#### [PROBLEM TO SOLVE]
What does the text on deepwater leader rigging say in response to these questions?
1. What line did Casey use for the 5-hook leaders?
2. According to Casey, what do you get more of by "going a little lighter"?
3. About how much line did Casey allow between each three-way swivel?

Pre-rigged leader assemblies can be purchased at ocean-oriented tackle shops, but making your own isn’t difficult. Plus, it allows for customization. The captain’s friend Casey rigged up 5-hook leaders using 130-pound-test monofilament—a little lighter than some of the pre-rigged leaders commonly seen on shelves.
Blueline tilefish, a deepwater panfish caught around the Florida coasts. “Obviously the fish aren’t super leader shy in these depths—it’s real dark down there—but I think at some point they’ll shy away from heavy. You get more bites going a little lighter,” Casey explained.
The connections were nice and clean. They were all crimped, which made sense to me, as knots are tricky in 130-pound and may bind and contribute to tangles. Casey used double-barrel sleeves and allowed for about 20 inches of line between each three-way swivel. Off each swivel, he crimped 16-inch leads to the hook, saying 16 inches is about right for tilefish, but that when groupers are the primary target, he makes the leads a little longer.

#### [DATA SUPPLIED]
Computed values

V3W3Al2 in No. 155; r2SCAN; V–W nearest-neighbor distance 2.44 angstrom; V–Al nearest-neighbor distance 2.71 angstrom
Ba2Pt4InGe3 in No. 115; r2SCAN; Pt–Ge nearest-neighbor distance 2.56 angstrom; Pt–In nearest-neighbor distance 2.69 angstrom; Ba–Pt nearest-neighbor distance 3.42 angstrom
NaHg2MnCl8 in No. 2; r2SCAN+U+rVV10; Mn–Cl nearest-neighbor distance 2.27 angstrom; Hg–Cl nearest-neighbor distance 2.45 angstrom; Na–Cl nearest-neighbor distance 2.74 angstrom
Cu5Ag3 in No. 123; r2SCAN; dNN(Cu–Cu) 2.46 angstrom; Cu–Ag nearest-neighbor distance 2.70 angstrom; dNN(Ag–Ag) 2.81 angstrom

Simulation summary

1. Cs2HfI4Br2 [C2/m]: r2SCAN+rVV10 Hf–Br nearest-neighbor distance 2.58 angstrom, Hf–I nearest-neighbor distance 2.86 angstrom, Cs–Br nearest-neighbor distance 3.77 angstrom
2. Al$_8$Fe$_3$Mg$_9$Si$_{12}$O$_{48}$ [P1, triclinic]: r2SCAN+U shifted to the HSE06 gap zero-frequency electronic refractive index 1.71, ε$_{inf}$ 2.94, 589 nm refractive index 1.73, long-wavelength birefringence 0.003, birefringence (λ = 589 nm) 0.004, Abbe value 71
3. cesium manganese sulfide Cs$_5$Mn$_2$S$_6$ [C2/c, monoclinic]: r2SCAN+rVV10 volume per atom 33.4 Å³/atom
4. magnesium cadmium selenide MgCdSe$_2$ [R3m, rhombohedral]: r2SCAN+rVV10 Pugh's ratio B/G 3.34, speed of sound (longitudinal) 4.02 km/s, transverse acoustic velocity 1.86 km/s, Debye-averaged speed of sound 2.10 km/s, characteristic Debye temperature Θ 208 K, minimum phonon thermal conductivity 0.48 W/mK
5. copper indium selenide CuIn$_5$Se$_8$ [C2, monoclinic]: r2SCAN+rVV10 shifted to the HSE06 gap calculated absorption onset relative to the band gap 0.09 eV, photon energy hν at the 10 per micron onset of direct absorption 2.39 eV, direct absorption coefficient at 589 nm 4.0 per μm, η$_{max}$ of an ideal 0.5 μm thick solar cell (direct transitions only) 28.8 %
6. CrTaTe4 [C2/m]: r2SCAN+rVV10 modulus of rigidity (G) 19.2 GPa, Young modulus 47.5 GPa, Poisson's ratio 0.23, calculated density 7.42 g/cm3, B 26.3 GPa, universal elastic anisotropy (A$_U$) 2.1
7. hafnium copper silicide Hf$_2$CuSi$_2$ [C2/m, monoclinic]: r²SCAN imaginary part of the interband dielectric function at 0.5 eV 38, imaginary part of the interband dielectric function at 0.75 eV 25, imaginary part of the interband dielectric function at 1 eV 21, imaginary part of the interband dielectric function at 1.25 eV 25, imaginary part of the interband dielectric function at 1.5 eV 27, imaginary part of the interband dielectric function at 2 eV 18
8. cobalt iron chromium oxide CoFeCrO$_4$ [P4$_1$, tetragonal]: HSE magnitude of the largest Fe magnetic moment within atomic spheres 3.81 μB, magnitude of the largest Co magnetic moment within atomic spheres 2.57 μB, magnitude of the largest Cr magnetic moment within atomic spheres 2.40 μB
Computed values

Within DFT (r2SCAN), tetragonal CuIn<sub>2</sub>AsSe<sub>2</sub> (I-4m2) is found to have an elastic constant C<sub>44</sub> of 33.29 GPa, a polycrystalline Poisson's ratio ν (Hill average) of 0.319, a v<sub>L</sub> (polycrystal) of 4.054 km s⁻¹, a speed of sound (shear waves, polycrystal) of 2.091 km s⁻¹ and a θ<sub>D</sub> from elastic constants of 235.7 K.
tetragonal ZrTi<sub>4</sub>Co (P4/mmm) was studied in SevenNet-l3i5 (machine-learned potential), where its elastic constant C<sub>44</sub> equals 22.37 GPa, its polycrystalline Poisson's ratio ν (Hill average) equals 0.418, its v<sub>L</sub> (polycrystal) equals 5.479 km s⁻¹, its speed of sound (shear waves, polycrystal) equals 2.058 km s⁻¹ and its θ<sub>D</sub> from elastic constants equals 268.8 K.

Computed values

1. wurtzite GaN with Zn on 12.5% of the cation sites and compensating vacancies on 4.17% of the N sites, stress-free, one quasi-random Ga42Zn6N46 cell: HSE06 (remark: not checked against measurements) unit-cell edge length a 3.207 Å, lattice constant c 5.210 Å
2. the aqueous reaction HF + SiH2(OH)(SiH3) → SiH2F(OH) + SiH4, undissociated molecules at 1 mol/L in pure water, no explicit solvent: LC-ωPBE-D3(BJ)/SMD//B3LYP-D4 (remark: checked against only a few measurements; the continuum hydrates HF too weakly) free-energy change ΔG from reactants to products at 25 °C -138.0 kJ mol⁻¹
3. monoclinic HfO₂, tin–oxygen defect pair (Sn_Hf–Oᵢ), charge 0, at a 3-fold site of O, C1 symmetry, local vibrational mode: the only one, mainly a stretch of O-O: r²SCAN (remark: its lab check passed, but had no case like this) harmonic frequency ω 909 cm^-1, harmonic LVM frequency with the defect's ¹⁶O replaced by ¹⁸O 883 cm^-1, harmonic wavenumber ν̃ with oxygen-18 substituted for one oxygen-16 atom at a distance of 1.48 Å from the defect's oxygen 884 cm^-1
4. polar orthorhombic (Pca21) Hf₀.₅Zr₀.₅O₂ with La on 6.25% of the cation sites and compensating vacancies on 1.56% of the O sites, (001) film at +2% biaxial strain, one quasi-random Hf15Zr15La2O63 cell, uniform polarization reversal with oxygen crossing the cation planes, through Pbcm: r²SCAN (remark: not checked against measurements) energy barrier for polarization reversal 162.9 meV per formula unit, energy difference between the reversed and initial states at fixed dopant positions 8.0 meV per formula unit, switched charge density along c divided by two (Ps) 71.2 μC/cm²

First-principles data

- TiMoS2Se2 in P3m1: DFT (LDA) near-Fermi-level density of states (DOS, window half-width ≈ 0.4 eV) 0.306 states/eV per atom
- Ta2PdS6 in #12: r2SCAN+SOC near-Fermi-level density of states (DOS, window half-width ≈ 0.4 eV) 0.097 states/eV per atom
- Sc2S in #186, Cl(S), 1 in 8: r2SCAN+D3(BJ)-ATM (remark: doubtful: the average over energy may be far from the value at the Fermi level itself, and can even change the other way) near-Fermi-level density of states (DOS, window half-width ≈ 0.4 eV) 0.908 states/eV per atom
- Y2FeZnC in #123, Y(Zn)^0, 30-atom cell: GAM near-Fermi-level density of states (DOS, window half-width ≈ 0.4 eV) 0.689 states/eV per atom, DOS spin polarization near E_F -15.59 %, largest atomic spin magnetic moment 1.058 μB
- Hf2Ta2S3Se5 in Pm: rMS-RPBEl near-Fermi-level density of states (DOS, window half-width ≈ 0.4 eV) 0.342 states/eV per atom
- Pt4SSe2Te5 in P3m1, neutral Pt vacancy (site 2 of 4), 36-atom cell: r2SCAN+rVV10 (remark: doubtful: the average over energy may be far from the value at the Fermi level itself, and can even change the other way) near-Fermi-level density of states (DOS, window half-width ≈ 0.4 eV) 0.319 states/eV per atom
- In3Te4 in R-3m, Ir substituting for In (site 2 of 2), 1 in 12: r2SCAN+rVV10 near-Fermi-level density of states (DOS, window half-width ≈ 0.4 eV) 0.199 states/eV per atom
- Zr3IrGa5 in P31m, neutral Ir-on-Zr antisite, 27-atom cell: HISS near-Fermi-level density of states (DOS, window half-width ≈ 0.4 eV) 0.298 states/eV per atom
- Hf4CuP in #124: HSE12s near-Fermi-level density of states (DOS, window half-width ≈ 0.4 eV) 0.679 states/eV per atom
- Ba2Sr3InGa5 in P-6m2: HISS near-Fermi-level density of states (DOS, window half-width ≈ 0.4 eV) 0.478 states/eV per atom
- V5S8 in C2/m: optB88-vdW near-Fermi-level density of states (DOS, window half-width ≈ 0.4 eV) 0.676 states/eV per atom, DOS spin polarization near E_F 17.88 %, largest atomic spin magnetic moment 1.448 μB [expt.: ordered moment 1.5 μB (for V, neutron diffraction)]
- Hf3Mo2Pd in #65: DFT-r2SCAN near-Fermi-level density of states (DOS, window half-width ≈ 0.4 eV) 0.949 states/eV per atom
- 6R-TaSe2 in R3m, Si substituting for Se (site 3 of 4), 1 in 16: rev-vdW-DF2 near-Fermi-level density of states (DOS, window half-width ≈ 0.4 eV) 0.483 states/eV per atom
- La2RhBi4 in #115: DFT-PBEsol near-Fermi-level density of states (DOS, window half-width ≈ 0.4 eV) 0.730 states/eV per atom
- SnGe6Si in #160, Sn(i)^0, 32-atom cell: DFT-PBEsol near-Fermi-level density of states (DOS, window half-width ≈ 0.4 eV) 0.173 states/eV per atom
- ruthenium metal (Ru), Ir(Ru), 1 in 36: DFT-PBEsol near-Fermi-level density of states (DOS, window half-width ≈ 0.4 eV) 0.769 states/eV per atom
- Ba2TaRuO6 in #123: DFT (LDA) near-Fermi-level density of states (DOS, window half-width ≈ 0.4 eV) 0.287 states/eV per atom, largest atomic spin magnetic moment 0.000 μB
- WSi5C6 in #3, N(C) (next to 3 Si and 1 W), 1 in 12: DFT-PBEsol near-Fermi-level density of states (DOS, window half-width ≈ 0.4 eV) 0.415 states/eV per atom
- WMo3Cu2Al10 in #65, V(Cu)^0, 32-atom cell: DFT-PBEsol near-Fermi-level density of states (DOS, window half-width ≈ 0.4 eV) 0.201 states/eV per atom
- HfZr3CN3 in P4mm, Pb substituting for Zr (next to 6 N), 1 in 12: AM05 near-Fermi-level density of states (DOS, window half-width ≈ 0.4 eV) 0.277 states/eV per atom
- La6SnP2Se3 in #2, Te(Se) (site 1 of 2), 1 in 9: DFT-HSE06 near-Fermi-level density of states (DOS, window half-width ≈ 0.4 eV) 0.296 states/eV per atom
- Ti2Ga in Cmcm: DFT-r2SCAN near-Fermi-level density of states (DOS, window half-width ≈ 0.4 eV) 0.938 states/eV per atom
- L12 PtCu3, Be(Pt), 1 in 8: DFT-PBEsol (remark: doubtful) near-Fermi-level density of states (DOS, window half-width ≈ 0.4 eV) 0.362 states/eV per atom
- Ta4CuTe4Se4 in #119, B(i)^0, 26-atom cell: BEEF-vdW near-Fermi-level density of states (DOS, window half-width ≈ 0.4 eV) 0.405 states/eV per atom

Computed values

rock-salt zirconium nitride, P incorporated on the N sublattice, substitution level 1/16 / r2SCAN meta-GGA / density of states within about 0.4 eV of the Fermi energy: 0.317 states/eV per atom
orthorhombic Th3Co3Sn2Pb in Amm2 / r2SCAN meta-GGA / density of states within about 0.4 eV of the Fermi energy: 0.448 states/eV per atom / ThCoSn–ThCoPb mixing energy (P-62m endmembers as reference): -3.792 meV atom⁻¹
Ga2AlN3 in P3m1, C substituting for N (site 1 of 6), 5.56% C / DFT-LDA (remark: doubtful) / net μ_spin per cell: 0.000 Bohr magnetons / maximum atom-resolved spin moment: 0.000 Bohr magnetons
β-tin nitride in P6_3/m, (0001) surface plane, 6.9-Å-thick slab / DFT (PBE) / average nearest-neighbor distance ⟨dNN⟩: 2.016 Å / film thickness measured between the outermost atomic centers: 5.977 Å / closest atom–atom distance: 1.979 Å
L10 iron palladium / BLYP / total magnetic moment per atom: 1.61 μB per atom [measured: Fe0.5Pd0.5 (alloy, Fm-3m): saturation moment per atom = 1.586 μB]
monoclinic ordered LiAlSe0.5S1.5 in Pm / DFT (PBE) / mass density: 2.366 g/cm3 / average nearest-neighbor distance ⟨dNN⟩: 2.266 Å / a-axis lattice constant: 6.684 Å / b: 3.862 Å / c: 6.971 Å / angle between the a and c axes of the conventional cell: 108.6 °
CrB-type niobium monoboride, (001) surface plane, 9.5-Å-thick slab / DFT (PBEsol) / surface energy per unit area: 3.56 J/m²
IrPtGeSi in Pmc21, (010) surface, 18.2 Å film / optB86b-vdW / density of states within about 0.2 eV of the Fermi energy: 0.189 states/eV per atom
cubic nickel antimony sulfide in P2_13, (001) surface plane, 11.7-Å-thick slab / DFT (PBEsol) / average nearest-neighbor distance ⟨dNN⟩: 2.352 Å / film thickness measured between the outermost atomic centers: 10.40 Å / closest atom–atom distance: 2.247 Å
hexagonal lithium nitride in P6/mmm, (10-10) surface plane, 9.4-Å-thick slab / HSE06@PBE / E_vac − E_CBM: 1.80 eV
1T'-molybdenum ditelluride / PBE+D3(BJ) / average volume per atom: 24.0 Å^3/atom [measured: MoTe2 (P63/mmc): volume = 24.96 Å³/atom (diffraction)]
trigonal CdMnTe2 in P-3m1, (11-20) surface plane, 4.1-Å-thick slab / DFT (PBEsol) / ionization potential (IP): 5.11 eV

[r2SCAN meta-GGA] Ti2PtNiSi2 (Pmn21), (100) surface, 3.7 Å film: density of states within about 0.2 eV of the Fermi energy = 0.714 states/eV per atom
[WC] PbAlS2F (P4/mmm): calculated energy gap between occupied and unoccupied states = 0.192 eV
[DFT (PBEsol)] Ga3AsSb2 (P3m1, #156) (remark: doubtful): density of states within about 0.2 eV of the Fermi energy = 0.037 states/eV per atom
[r2SCAN meta-GGA] AlGa3N4 (P-43m): ⟨ε_∞⟩ = 5.118
[DFT (PBE)] ScCoTe (110) surface (F-43m, #216), 4.3 Å film: EA = 3.25 eV
[DFT (PBE)] ordered Cd0.5Hg0.5S0.5Se0.5 (11-20) surface (R3m, #160), 4.3 Å film: ionization potential (IP) = 5.69 eV
[DFT-LDA] Bi4SeS3Cl4 (Pm, #6): directional harmonic mean hole mass ⟨1/m_h*⟩⁻¹ = 0.804 m_e
[HSEsol] ordered WS0.5Se1.5 (P3m1, #156), neutral selenium vacancy defect (site 1 of 3), 24-atom cell: calculated widest DOS gap near the Fermi level E_F = 1.066 eV, calculated energy gap between occupied and unoccupied states = 1.066 eV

First-principles data

## cubic Fe13Ge3 (#221), (001) plane strained biaxially by +1.5%
HISS results
magnetization M: 2.25 μB per atom

## rhombohedral MgCrCl6 (#148)
DFT (PBEsol) results
magnetization M: 0.25 μB per atom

SrGa5(10-10) surface (No. 191), 11.8 Å film
functional: optPBE-vdW
remark: doubtful: it includes the strain energy of another functional's geometry
surface formation energy: 0.71 J/m^2

Hf5Si3 (No. 193), Sb replacing Si (Sb_Si), 1 in 12
functional: DFT (r2SCAN)
lattice parameter a: 7.901 Å
lattice parameter c: 5.503 Å
mean distance between the dopant and its 11 nearest neighbours: 2.964 Å
ΔV_atom/V_atom: 1.547 %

[HISS] IrCoAl2 (Fm-3m), cell parameters taken from IrRhAl2: net magnetic moment μ = 0.25 μB per atom
[LDA+U] FeCuN (P4/nmm): net magnetic moment μ = 1.24 μB per atom
[HSE03] FrFeF6 (R-3m), cell parameters taken from FrRuF6: net magnetic moment μ = 0.38 μB per atom
[PBEsol+SOC] Co9Ni2Ir (P-62m): net magnetic moment μ = 1.36 μB per atom
[optB88-vdW] V3S2Se4 (P-3m1), cell parameters taken from Sn3S2Se4: net magnetic moment μ = 0.38 μB per atom
[HSE06] cobalt monoboride (P6_3/mmc), cell parameters taken from PtB: net magnetic moment μ = 0.99 μB per atom
[r2SCAN+D3(BJ)+SOC] NbReSSe3 (P3m1): net magnetic moment μ = 0.09 μB per atom
[rev-vdW-DF2] PtMn (P4/mmm), uniaxial strain ∥ [001]: -0.8%: net magnetic moment μ = 0.00 μB per atom
[optB88-vdW] Fe3Pt3Sb2As (P-6), on the lattice of Fe3Ni3Sb2As: net magnetic moment μ = 0.71 μB per atom
[PBEsol] FePt5 (Cmmm): net magnetic moment μ = 0.75 μB per atom
[WC] Heusler Co2MnGa (Fm-3m), +1% (111) biaxial strain: net magnetic moment μ = 1.02 μB per atom; vs expt.: unstrained Co2MnGa (Fm-3m): saturation moment per atom 1.018 μB (single crystal, 5 K, SQUID magnetometry)
[WC] ordered Mg0.5Cd0.5CuO2 (R3m) (remark: doubtful: the run may have ended in a false, metastable or unconverged electronic or spin state): net magnetic moment μ = 0.00 μB per atom
[PBEsol] VFeF6 (R-3), -2% (0001) biaxial strain: net magnetic moment μ = 0.38 μB per atom
[HSE06] ZrVBi (I4/mmm): net magnetic moment μ = 0.24 μB per atom
[HSE06] L12-ordered Fe3Pt: net magnetic moment μ = 2.45 μB per atom; vs expt.: saturation moment per atom 2.2 μB (Cu3Au (L1_2) type, ordered, extrapolated to 0 K, magnetization)
[LAK] Ti2FeIr2PtAl2 (P-4m2): net magnetic moment μ = 0.13 μB per atom
[r2SCAN+rVV10] Ni3AgN (Pm-3m), -3% biaxial strain in the (001) plane: net magnetic moment μ = 0.22 μB per atom
[HSE06] ScMnNiRh (Pmmm): net magnetic moment μ = 1.27 μB per atom
[HSEsol] Ni4Au (C2/m): net magnetic moment μ = 0.71 μB per atom
[HISS] Cs2NiF5 (P4/mmm): net magnetic moment μ = 0.00 μB per atom
[PBEsol+SOC] Ba3IrO6 (C2/m) (remark: not the ground state): net magnetic moment μ = 0.23 μB per atom
[optB86b-vdW+SOC] BaMn2PAs (I4mm): net magnetic moment μ = 0.58 μB per atom
[r2SCAN] Mo2TiS3Se3 (R3), cell parameters taken from Zr2TiS3Se3: net magnetic moment μ = 0.44 μB per atom
[r2SCAN] Hf4CoAg (P4/mmm): net magnetic moment μ = 0.18 μB per atom
[optPBE-vdW] VRh2Sn (I4/mmm): net magnetic moment μ = 0.32 μB per atom
[r2SCAN] Rh2Co3Ni (C2/m): net magnetic moment μ = 1.38 μB per atom
[LDA] RuPdNi2 (P4/mmm), cell parameters taken from MnPdNi2: net magnetic moment μ = 0.00 μB per atom
[SOGGA] Zn2VO4 (Fd-3m): net magnetic moment μ = 0.14 μB per atom
[optB86b-vdW+SOC] AgMnO2 (C2/m), +1% (100) biaxial strain (remark: not the ground state): net magnetic moment μ = 1.00 μB per atom
[r2SCAN] hexagonal MnCoGe (P63/mmc): net magnetic moment μ = 1.45 μB per atom; vs expt.: saturation moment per atom 0.9 μB (Ni2In type)
[AM05] Co2IrZn (P4/mmm): net magnetic moment μ = 0.98 μB per atom
[SCAN] Fe8B3C (P422): net magnetic moment μ = 1.52 μB per atom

Simulation summary

According to HSE06 on r2SCAN geometries, an O atom (bonded to 3 In and 1 Zn; 2.49 Å from the defect) at an O vacancy (charge +2; the missing O was bonded to 3 In and 1 Zn; nearest metals In at 2.2 Å, Zn at 2.3 Å, In at 2.4 Å, In at 2.6 Å and Ga at 3.1 Å) in InGaZnO4 in the amorphous state (remark: such values missed their lab check; a learned potential made the glass) has a quadrupole coupling C_Q of ¹⁷O of 2.97 MHz.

#### [ANSWER SECTION]
1. 130-pound-test monofilament.
2. Bites.
3. About 20 inches.